I don’t really want to go into too much detail about Tej, because the reader begins the book completely in the dark about her, and many of the book’s plot reveals consist of the discovery of secrets about her and her history and family. Her position in her family has been much like Ivan’s, as mentioned above; while her relatives are clearly the heroes of their own important dramas, she’s mostly thought of herself as their assistant. Bujold loves to show us a female character coming into her own and learning to respect herself over the course of a romance, and Tej is a worthy addition to this theme. (Note I say “over the course of”, not “through”: she doesn’t come to appreciate herself simply because Ivan does.)

The couple’s interactions are just frankly adorable. I’m personally especially charmed by the way they talk about sex – though they’re both reasonable adults about it, Ivan can’t hide the fact that he’s from conservative Barrayar, and galactic-born Tej shocks him more than a few times. (It is probably going to become increasingly evident, readers, that I love it when books are interesting and intelligent on the subject of sex. Bujold is especially excellent at this – not only do her characters have different, and yet equally reasonable, ways of approaching sexuality, their thoughts about it genuinely reflect the cultures they come from, which is no mean feat.) The very beginning of their acquaintance is, as is correct for a romantic farce, really unpromising; Ivan tries to pick Tej up at her workplace, and later ends up knocked unconscious for his pains. So of course their bliss by the end is correspondingly wonderful.

The only real caveat I have to my recommendation of this novel is the obvious fact that it’s the latest in a series that is now over fifteen books long and counting. There is some exposition (fairly neatly structured) toward the beginning, so the plot doesn’t depend on anything that isn’t mentioned in the book itself. But there are still two major problems with reading Captain Vorpatril’s Alliance alone. First of all, for me, a lot of the pleasure of this book was in seeing how Ivan had grown and changed since I first met him.
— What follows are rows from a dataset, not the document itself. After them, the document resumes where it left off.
Simulation summary

We ran PBE on Na2MgGeO4 (C2/m) and found that its effective mass of electrons is 0.34 mₑ.
We ran rev-vdW-DF2 on a sheet of SnSb2Te4 and found that its ΔHf is -0.13 eV atom⁻¹.
When AlInGa4P6 (P3m1) (1/1 superlattice) is calculated with PBEsol, the D_calc is 3.997 g/cm3, the average nearest-neighbor distance is 2.367 Å, the lattice parameter a is 3.898 Å, the lattice parameter c is 19.15 Å, the avg. distance from In to its 4 NNs is 2.483 Å and the avg. distance from Al to its 4 NNs is 2.375 Å.
When a 2D form of HfSeTe is calculated with PBE+D3(BJ), the lattice parameter a is 3.818 Å, the average nearest-neighbor distance is 2.738 Å and the z_max − z_min of the atomic positions is 3.362 Å.
We ran PBEsol on CeCuSn (P63/mmc) and found that its V/N is 22.3 Å^3/atom. When it is measured, the volume is 23.84 Å³/atom (diffraction).
We ran PBEsol on MgFeS2O8 (C2/m) (1/1 superlattice) and found that its maximum local spin moment is 3.503 μB.
When a 2D form of InTe is calculated with PBE+D3(BJ), the lattice parameter a is 4.293 Å, the average nearest-neighbor distance is 2.815 Å and the z_max − z_min of the atomic positions is 5.598 Å.
We ran LDA on NbCrAlC (P63mc) and found that its ΔHf is -0.35 eV atom⁻¹.
We ran PBE on TaNbW2Mo2 (Amm2) (1/1 superlattice) (remark: doubtful: it includes the strain energy of another functional's geometry) and found that its ΔHf is -0.04 eV atom⁻¹.
When Zn4S2TeSe (I-42m) is calculated with PBEsol, the V/N is 22.0 Å^3/atom.
When W4Se7S (Cm) is calculated with PBE+D3(BJ), the ΔHf is -0.60 eV atom⁻¹.
When ZnSiO3 (C2/m) is calculated with rigid-ion Morse (force field) (remark: doubtful: it relaxed to a cell whose proportions differ from the given one's by over 8%), the maximum phonon frequency at Γ (simulation cell) is 967.4 cm^-1.
We ran PBE+SOC on Zr2Sn2S4SeTe3 (Cm) (1/1 superlattice) and found that its DOS within ~0.4 eV of EF is 0.258 states/eV per atom.
We ran LDA on a sheet of MoSe2 (two layers, turned 180°, Se over Mo) and found that its interlayer binding energy of the bilayer is 0.222 J/m².
When Fe4MnPtPd2 (Pmmm) (2/2 superlattice) is calculated with PBEsol, the D_calc is 11.15 g/cm3, the average nearest-neighbor distance is 2.562 Å, the lattice parameter a is 2.656 Å, the cell parameter along the b axis is 3.619 Å, the lattice parameter c is 21.25 Å and the avg. distance from Pt to its 12 NNs is 2.647 Å.
We ran LDA on PbSiSnGe (Pm) (2 + 2 superlattice) and found that its DOS within ~0.4 eV of EF is 0.177 states/eV per atom.
When CoNiP2 (P-3m1) is calculated with PBE, the ΔHf is -0.46 eV atom⁻¹.
When InGaAl2O6 (Pm) (2 + 2 superlattice) is calculated with SevenNet-0 (machine-learned potential), the polycrystalline shear modulus in the Voigt-Reuss-Hill approximation is 40.98 GPa, the polycrystalline Young's modulus (Hill) is 112.4 GPa, the Poisson's ratio (Voigt–Reuss–Hill average) is 0.371, the longitudinal sound velocity vl (polycrystalline) is 6.326 km s⁻¹, the transverse sound velocity vt of the polycrystalline aggregate is 2.863 km s⁻¹ and the Debye temperature (elastic) is 430.7 K.
We ran PBEsol on FeZnSb2 (P-3m1) and found that its ΔHf is 0.00 eV atom⁻¹.
We ran r²SCAN on Mg3SSe2 (I-4m2) and found that its ΔHf is -1.53 eV atom⁻¹.
We ran LDA (VWN) on Cs2HgPbF6 (P4/mmm) (1/1 superlattice) and found that its effective mass of electrons is 0.50 mₑ.
We ran PBE+D3(BJ) on a sheet of ZrSSe and found that its ΔHf is -1.42 eV atom⁻¹.
When BaSrPt2As2 (P-3m1) (1 + 1 superlattice) is calculated with PET-OMAD-S (machine-learned potential), the polycrystalline shear modulus in the Voigt-Reuss-Hill approximation is 25.29 GPa, the polycrystalline Young's modulus (Hill) is 67.93 GPa and the maximum phonon frequency at Γ (simulation cell) is 213.1 cm^-1.
We ran LDA on In2NAs (P-4m2) and found that its DOS within ~0.4 eV of EF is 0.209 states/eV per atom.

If you’ve never read a book with Ivan Vorpatril in it before, you won’t get that, and I think the book will still be fun but less so. There’s also the fact that this book can’t help but spoil some of the previous ones. Lots of characters from other novels appear, of course, and so you learn what their general life situations are, meaning that you learn about events of previous books. As a lover of the Vorkosigan Saga, I think people shouldn’t do things that will spoil them on any Vorkosigan books, but I recognize that not everyone who reads Captain Vorpatril’s Alliance is planning on reading all the rest of the books in its series, and also not everyone minds spoilers in general. So consider yourselves warned, and choose wisely!

* Some of you may be asking yourselves what the difference is. Romance fans generally consider a book a romance novel only if romance is the focus of the plot and the leads end up in a happy relationship. So, for example, a novel with a significant romantic subplot that is nevertheless obviously a subplot probably isn’t a romance novel.